You're reading it! and here is a link to my project code
1. Provide a basic summary of the data set and identify where in your code the summary was done. In the code, the analysis should be done using python, numpy and/or pandas methods rather than hardcoding results manually.
The code for this step is contained in the code cell of the IPython notebook.
I used the pandas library to calculate summary statistics of the traffic signs data set:
- Number of training examples = 34799
- Number of validation examples = 4410
- Number of testing examples = 12630
- Image data shape = (32, 32, 3)
- Number of classes = 43
2. Include an exploratory visualization of the dataset and identify where the code is in your code file.
The code for this step is contained in the following code cell of the IPython notebook.
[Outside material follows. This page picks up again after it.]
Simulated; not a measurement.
{"formula": "Ti2IrZn5", "space_group": "Pbam", "property": "optical response and colour of a metal", "method": {"name": "r²SCAN", "program": "dft", "known_error": "In our tests on 21 metals, its reflectance near 633 nm missed the measured one by 4 percentage points in the median, but by 19 to 28 in copper, TiN and AuAl₂, and in an earlier test by 38 in VN."}, "notes": ["The spectrum is that of independent particles, without local fields or spin–orbit coupling. The free electrons' damping isn't calculated, but taken as 0.1 eV. The transitions between bands are smeared by 0.1 eV, and their lifetimes, which would smooth peaks and dips, are left out.", "A reflectance is a flat surface's at normal incidence, and the colour is that of its mirror reflection in daylight. They and ε are means over polarisations. The film is free-standing and has that mean ε, and the sunlight is AM1.5G. The sphere is far smaller than the wavelength, and a value for a range is a mean over photon energy.", "The lowest plasmon is taken as the first energy at which ε₁ rises through zero with an ε₂ under 2, or under 5 if that zero is sharp. The strongest peak of energy loss can lie far higher. Over 8 eV ε₁ often grazes zero, so the plasmon can be many eV wide, and another zero could have counted. Its energy hasn't been tested against measurement."], "structure": {"cell": {"a": 5.64, "b": 11.326, "c": 3.628}, "sites": [["Ti", "4g", 0.2243, 0.1196, 0], ["Ir", "2b", 0, 0, 0.5], ["Zn", "2d", 0, 0.5, 0.5], ["Zn", "4g", 0.2294, 0.3723, 0], ["Zn", "4h", 0.0282, 0.7533, 0.5]], "relaxed_in": "r²SCAN", "starting_structure": "a calculated one from the Alexandria database"}, "values": {"unscreened_plasma_energy_of_free_electrons_eV": 3.71, "least_unscreened_plasma_energy_over_polarisations_eV": 2.45, "polarisation_of_plasmon_and_onset": "along c", "lowest_plasmon_eV": 14.79, "interband_onset_eV": null, "reflectance_percent": {"450 nm": 47, "550 nm": 54, "633 nm": 57, "650 nm": 57}, "permittivity_at_633_nm": {"ε1": -3.0, "ε2": 19}, "interband_ε2": {"0.5 eV": 88, "0.75 eV": 56, "1 eV": 41, "1.25 eV": 34, "1.5 eV": 28, "2 eV": 18, "3 eV": 12, "5 eV": 11}, "plasmonic_quality_−ε1/ε2_at_633_nm": 0.16, "colour_CIELAB": {"L*": 78, "a*": 1, "b*": 6, "C*": 6}, "sunlight_absorbed_by_an_opaque_piece_percent": 40, "daylight_through_a_10_nm_film_percent": 27, "width_of_hyperbolic_range_eV": 0.0, "absorption_of_a_small_sphere_in_water_um2_per_um3": {"400 to 700 nm": 17, "700 to 1350 nm": 4.6}, "mean_interband_ε2_from_800_to_2500_nm": 47}, "ground_state": {"method": "r²SCAN", "program": "dft", "energy_above_hull_meV_per_atom": 66, "magnetic_order": "none"}, "notes_on_the_results": {"notes": ["The free electrons' plasma energy is 3.71 eV (2.8 along a, 2.4 along b and 5.2 along c). The plasmon is given for light polarised along c, where the crystal conducts best. That polarisation's ε₁ first rises through zero at 3.17 eV, but with an ε₂ of 10 that is too damped to count as a plasmon. The lowest zero that is sharp, or has little loss, is the plasmon at 14.79 eV.", "Up to 8 eV, the mean ε₂ of the transitions between bands has a local peak of 15 at 4.4 eV. For light polarised along c, the ε₂ of the transitions between bands is already over 1 at 0.3 eV, the lowest energy that is looked at, so no onset is given. A clear window, in which it stays under 1 just above the plasmon, is looked for only where the plasmon lies under 5 eV.", "At 633 nm, by axis, ε is −0.82 + 18i along a, 1.8 + 21i along b and −10 + 18i along c. Depending on the polarisation, it reflects 53% along a, 53% along b and 65% along c, a contrast of 12 points.", "The absorption of a small sphere of it in water has no strong, clear peak between 0.5 and 5 eV, but rises to 48 μm² per μm³ by 5 eV. The sphere's plasmon needs ε₁ near −3.5 and a small ε₂.", "From 1.80 eV to 3.16 eV, ε₁ is negative for one polarisation and positive for another, and that is the widest of several such stretches. But to count as hyperbolic it has to be larger in size than ε₂ in both, and no such range is 0.05 eV wide. Within that stretch it comes nearest at 2.68 eV, where ε is 3.1 + 15i along a, 0.58 + 13i along b and −4.5 + 12i along c."]}, "run_times": {"this_property": ["r²SCAN single point with independent-particle optics (16 atoms, 252 k-points, 126-point k-mesh for the optics, 208 bands, k·p interpolation between the k-points): 2.0 min on 4 vCPUs (AMD EPYC)."]}}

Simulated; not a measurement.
{"formula": "C4H4BrCu3N6", "space_group": "P-1", "property": "spin–orbit splittings at the band edges", "method": {"name": "r²SCAN with spin–orbit coupling", "program": "dft", "known_error": "In our tests on 11 semiconductors with no atom heavier than tellurium, r²SCAN's split-off energies were typically 5% under the measured ones (in Carrier and Wei, arXiv:cond-mat/0403409), while its gaps are usually too narrow, and its spin splittings have had only one test against measurement (Sakano et al., arXiv:1205.3005)."}, "notes": ["The bands, and so the gap, were made self-consistent with spin–orbit coupling, with no atom moved.", "The crystal has an inversion, which with time reversal keeps every level twofold, so no band's spins are split.", "Coordinates of k are in the reciprocal axes of the conventional cell.", "The remaining notes are on the crystal's structure and ground state.", "r²SCAN binds monovalent Cu in halides too weakly against divalent Cu and the metal, by 0.3 to 0.5 eV for each Cu atom in our tests against measurement. So it makes the real CuCl, CuBr and CuI unstable, and halides with less Cu too stable.", "r²SCAN+rVV10 puts Cu's and Ag's filled d levels too high, so such a compound's gap is typically 0.6 to 1.1 eV too narrow, and can close."], "caution": "The crystal's structure or ground state is in some doubt; see the notes after the results.", "structure": {"cell": {"a": 7.162, "b": 8.592, "c": 14.029, "alpha": 85.28, "beta": 83.91, "gamma": 81.84}, "sites": [["Cu", "2i", 0.0342, 0.1492, 0.1931], ["Cu", "2i", 0.139, 0.0911, 0.6855], ["Cu", "2i", 0.2083, 0.4069, 0.0716], ["Cu", "2i", 0.2996, 0.5121, 0.4769], ["Cu", "2i", 0.3192, 0.9303, 0.2885], ["Cu", "2i", 0.3845, 0.8639, 0.84], ["C", "2i", 0.0062, 0.6473, 0.191], ["C", "2i", 0.1101, 0.6537, 0.6434], ["C", "2i", 0.2018, 0.9632, 0.0255], ["C", "2i", 0.2315, 0.8272, 0.5493], ["C", "2i", 0.2931, 0.208, 0.404], ["C", "2i", 0.3029, 0.6483, 0.1848], ["C", "2i", 0.3166, 0.1494, 0.9408], ["C", "2i", 0.4683, 0.3462, 0.3112], ["N", "2i", 0.0311, 0.7694, 0.2377], ["N", "2i", 0.0784, 0.7856, 0.6881], ["N", "2i", 0.1567, 0.8984, 0.6274], ["N", "2i", 0.1646, 0.0887, 0.0767], ["N", "2i", 0.1723, 0.5684, 0.1565], ["N", "2i", 0.2055, 0.6739, 0.5561], ["N", "2i", 0.2234, 0.7704, 0.2335], ["N", "2i", 0.239, 0.2094, 0.0217], ["N", "2i", 0.2967, 0.9959, 0.9397], ["N", "2i", 0.3546, 0.3504, 0.394], ["N", "2i", 0.3633, 0.1212, 0.3317], ["N", "2i", 0.4778, 0.2104, 0.2719], ["H", "2i", 0.0661, 0.5436, 0.6731], ["H", "2i", 0.1299, 0.3868, 0.8175], ["H", "2i", 0.1587, 0.8495, 0.0479], ["H", "2i", 0.1975, 0.1703, 0.4633], ["H", "2i", 0.3097, 0.8824, 0.4888], ["H", "2i", 0.3861, 0.2153, 0.8824], ["H", "2i", 0.4532, 0.6149, 0.1691], ["H", "2i", 0.4531, 0.5603, 0.7184], ["Br", "2i", 0.2618, 0.5973, 0.9116], ["Br", "2i", 0.39, 0.2664, 0.6419]], "relaxed_in": "r²SCAN+rVV10", "starting_structure": "a measured one from the Crystallography Open Database"}, "values": {"r²SCAN_gap_without_the_coupling_eV": 2.29, "r²SCAN_gap_with_the_coupling_eV": 2.28, "valence_top_at": "zone-boundary point k = (0.5, 0.5, 0)", "conduction_bottom_at": "near k = (0.25, −0.08, 0.25)", "valence_spin_splitting_meV": 0, "valence_spin_splitting_coefficient_α_eV_Å": 0, "conduction_spin_splitting_meV": 0, "conduction_spin_splitting_coefficient_α_eV_Å": 0}, "ground_state": {"method": "r²SCAN+rVV10", "program": "dft", "energy_above_hull_meV_per_atom": 212, "magnetic_order": "none"}, "notes_on_the_results": {"notes": ["Without the coupling, neither edge is a threefold level that lies clear of the other bands, so no split-off energy is given.", "The remaining notes are on the crystal's structure and ground state.", "Its volume ends 6% smaller than in the measured structure from which it began."]}, "run_times": {"this_property": ["r²SCAN single point, 2 runs (72 atoms): 12 s (18 k-points) and 28 s (60 k-points) on 16 vCPUs (AMD EPYC).", "r²SCAN single point with band energies, 3 runs (72 atoms, 18 k-points): from 12 s (bands at 15 k-points) to 27 s (bands at 60 k-points) on 16 vCPUs (AMD EPYC), summing to 56 s.", "r²SCAN+SOC single point with band energies (72 atoms, 18 k-points, with a search for the band edges over many further k-points): 53 s on 16 vCPUs (AMD EPYC).", "Together these used 40 vCPU-minutes."]}}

Here is an exploratory visualization of the data set. It is three bar charts showing how the train/valid/test data distribute.
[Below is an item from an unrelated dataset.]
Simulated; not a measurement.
{"formula": "CsCuInCl6", "space_group": "C2", "property": "magnetic ordering temperature, exchange couplings and magnons", "method": {"name": "r²SCAN+U+rVV10 (U = 3 eV on Cu) fit to collinear orders' energies, with a classical Monte Carlo", "program": "The DFT code and UppASD 6.0.2", "known_error": "Our tests had too few crystals with such spins to give its error."}, "notes": ["These values belong to the calculated collinear order, which may well not be the real one, and another order would have others.", "The couplings are from the energies of collinear orders, with the relaxed crystal held. 12 runs were made, in cells of up to 36 atoms. The k-meshes have 15 to 24 points.", "The Curie–Weiss temperature is much rougher than an ordering temperature, and can have the wrong sign where couplings compete.", "With the same couplings, quantum spins S would have mean-field and Curie–Weiss temperatures (S + 1)/S times as large as these classical ones.", "With a U the couplings and magnons may still be too strong. Classical spins order too low, which can hide that in the temperature.", "The remaining notes are on the crystal's structure and ground state.", "In our tests on five chlorides and bromides, the gap in r²SCAN with a U was up to 1.5 eV too narrow.", "r²SCAN+U+rVV10 can choose the wrong magnetic order, or give one to a crystal that really has none."], "caution": "Some of these results are doubtful; see the notes after them.", "values": {"curie_temperature_K": null}, "structure": {"cell": {"a": 6.701, "b": 10.629, "c": 7.786, "beta": 94.84}, "sites": [["Cs", "2a", 0, 0, 0], ["Cu", "2b", 0, 0.7, 0.5], ["In", "2b", 0, 0.3547, 0.5], ["Cl", "4c", 0.1296, 0.5444, 0.681], ["Cl", "4c", 0.1805, 0.2165, 0.7123], ["Cl", "4c", 0.1812, 0.8505, 0.6608]], "relaxed_in": "r²SCAN+U+rVV10 (U = 3 eV on Cu)", "starting_structure": "a calculated one from the Alexandria database"}, "ground_state": {"method": "r²SCAN+U+rVV10", "program": "dft", "energy_above_hull_meV_per_atom": 51, "magnetic_order": "ferromagnetic", "kind_of_order_is_decided_in_this_method": false}, "notes_on_the_results": {"notes": ["The fit is too poor for any of the figures below to be given as a value. Such a misfit comes from couplings of more than two spins, from orbitals that are filled differently in different orders, or from longer couplings than could be fitted.", "They are fitted to E = −Σ J e·e over pairs of unit vectors, so a positive J favours parallel spins. There are 3 couplings, out to 7.8 Å, which take in those of longer bonds. Of the couplings, 2 are too small to tell from none, and taken as none. The fit misses the energies by 0.07 meV per spin, where those energies span 0.22 meV per spin. The spins are Cu 1.0 μB, by the orders' net moments.", "The chief couplings in meV, each with the first atom's number of such neighbours: Cu–Cu +0.03 (4 at 6.28 Å).", "All of one atom's couplings add up to: Cu +0.10 meV.", "In the model this order is stable against every small turn, so no spiral, canting or other order lies lower.", "In a classical Monte Carlo (UppASD) it orders at 0.17 K, against 0.40 K in mean field. In one direction its order has next to no stiffness, since its layers or chains are hardly coupled or since couplings cancel, and a lone layer or chain of such spins never quite orders. So the Monte Carlo's figure is only an estimate: the temperature at which the order spreads across the finite sample that was simulated, or across one of its layers. Whether and where the real crystal orders would depend on its anisotropy and on quantum fluctuations, which are left out. The Curie–Weiss temperature is +0.40 K for these classical spins.", "Magnons, by UppASD's linear spin-wave theory without anisotropy: their band is 0.42 meV wide, and some spins twist almost freely, at least in one direction, so no stiffness is given for the long waves.", "The remaining notes are on the crystal's structure and ground state.", "The magnetic order is undecided, since the lowest states are too close to rank with confidence."]}, "run_times": {"this_property": ["r²SCAN+U+rVV10 single point, 12 runs (spin-polarised): from 6 s (18 atoms, 16 k-points) to 37 s (36 atoms, 15 k-points) on 16 vCPUs, summing to 3.6 min.", "UppASD, classical Heisenberg Monte Carlo temperature scan with the model's ground state and spin waves (1 spin and 2 couplings per cell, supercells of some thousands of spins): 29 s on 16 vCPUs (Intel Xeon).", "Together these used 66 vCPU-minutes."]}}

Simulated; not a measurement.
{"formula": "Pa2AgAl3", "space_group": "P6_3/mmc", "property": "orbital make-up of the electronic states", "method": {"name": "r²SCAN, with Löwdin's projections of the states", "program": "our DFT code", "known_error": "In our tests on 61 crystals, our DFT code and VASP agreed within 0.05 eV on a centre and 1 point on a share nine times in ten, but another choice of orbitals often changes a share by 10 to 60% of itself, and typically moves a centre by 0.1 eV, or by 0.3 for an early metal's d and 0.7 for a metal's p."}, "notes": ["Our DFT code projects the states on free atoms' orbitals, made orthogonal by Löwdin's method, and our own script averages over energy, so counts and shares are approximate.", "A shell's centre is the mean energy of the middle 80% of its filled states, over all its element's atoms, and its marks are the means around their 10% and 90% points. Its count includes its share of the bonds, so a formally empty shell has one too.", "Energies are from the Fermi level, and states are counted down to −12 eV, or −17 for Pa 6d and Al 3p. A shell may have gaps between its marks, so its centre is a mean and needn't be a level. Weight in a distant band can pull a mark far out, and the centre too.", "In reality the 5f states of Pa are much changed by spin–orbit coupling and by correlation, which are left out, so their figures are only a rough guide.", "Densities of states are of both spins, and are converged to about 5%, except beside narrow peaks and in dips. Those at the Fermi level are averaged over about 0.1 eV, so beside a steep edge they take in its tail.", "The rest of the states lies in shells that aren't named, such as most elements' outer s, or in no orbital, as between the atoms. Most metals' empty p shells aren't projected on, so their neighbours' counts and shares take in part of that weight.", "The d shell of Pa is wide enough to take in part of the neighbours' states, so its weight in the filled states and at the Fermi level can be too high.", "The remaining notes are on the crystal's structure and ground state.", "Few compounds of Pa have been made, so a missing competing phase is likelier than usual.", "A partly filled 5f shell has several states in r²SCAN, and a calculation can end in one that is up to 0.1 eV per atom above the lowest, with another gap and another ranking of the magnetic orders. In our tests, r²SCAN's volumes for metals with moments on uranium, plutonium or americium ran from 6% too small to 15% too large.", "The ground state's moments on protactinium are the spins alone, without the orbital moments that spin–orbit coupling brings. The real moments on protactinium, and their order, may be quite different, and in many such metals they vanish.", "DFT can miss strong correlation in the 5f bands of protactinium, so the real states at the Fermi level may be quite different."], "caution": "The crystal's structure or ground state is in some doubt; see the notes after the results.", "structure": {"cell": {"a": 5.693, "c": 8.501}, "sites": [["Pa", "4f", "1/3", "2/3", 0.0913], ["Ag", "2a", 0, 0, 0], ["Al", "6h", 0.8269, 0.6538, 0.25]], "relaxed_in": "r²SCAN", "starting_structure": "a calculated one from the Open Quantum Materials Database"}, "values": {"filled_shells": {"Pa 6d": {"electrons_per_atom": 3.3, "centre_eV": -2.49, "lower_mark_eV": -6.1, "upper_mark_eV": -0.6}, "Pa 5f": {"electrons_per_atom": 1.7, "centre_eV": -0.85, "lower_mark_eV": -2.9, "upper_mark_eV": -0.1}, "Ag 4d": {"electrons_per_atom": 9.6, "centre_eV": -5.73, "lower_mark_eV": -6.5, "upper_mark_eV": -4.7}, "Al 3p": {"electrons_per_atom": 2.0, "centre_eV": -3.05, "lower_mark_eV": -6.8, "upper_mark_eV": -0.8}}, "states_at_the_fermi_level_per_eV_per_atom": 0.8, "mean_states_per_eV_per_atom_in_ranges_from_the_fermi_level": {"−1.5 to 0 eV": 0.71, "−0.3 to 0 eV": 0.86, "0 to 0.3 eV": 1.12, "0 to 1.5 eV": 1.84}, "shares_at_the_fermi_level_percent": {"Pa 5f": 58, "Pa 6d": 22, "Al 3p": 10, "Ag 4d": 2, "the rest": 7}, "states_at_the_fermi_level_per_eV_per_atom_of_its_element": {"Pa 6d": 0.54, "Pa 5f": 1.4, "Ag 4d": 0.09, "Al 3p": 0.17}}, "ground_state": {"method": "r²SCAN", "program": "our DFT code", "energy_above_hull_meV_per_atom": 0, "magnetic_order": "antiferromagnetic"}, "notes_on_the_results": {"notes": ["Within 1.5 eV of the Fermi level the density of states, per eV and atom and averaged over about 0.1 eV, is highest (2.41) at +1.40 eV. Within 1.5 eV of the Fermi level it is lowest (0.43) at −0.85 eV.", "The remaining notes are on the crystal's structure and ground state.", "DFT often gives a metal weak moments that the real one lacks, so this one's may not be real."]}, "run_times": {"this_property": ["Our DFT code, r²SCAN single point with density of states (24 atoms, 96 k-points, 672-point k-mesh for the density of states, spin-polarised): 5.6 min on 16 vCPUs (AMD EPYC)."]}}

1. Describe how, and identify where in your code, you preprocessed the image data. What tecniques were chosen and why did you choose these techniques? Consider including images showing the output of each preprocessing technique. Pre-processing refers to techniques such as converting to grayscale, normalization, etc.
The code for this step is contained in the transform_image function code cell of the IPython notebook.
As a first step, I decided to convert the images to different brightness because the weather condition can be different, for example from cloudy to sunny.
As a second step, I use the translation, rotation and affine transformation methods to preprocess the images to generalize the training data.
Here is an example of a traffic sign image before and after preprocessing.
As a last step, I normalized the image data because this can make the gradient descent process faster.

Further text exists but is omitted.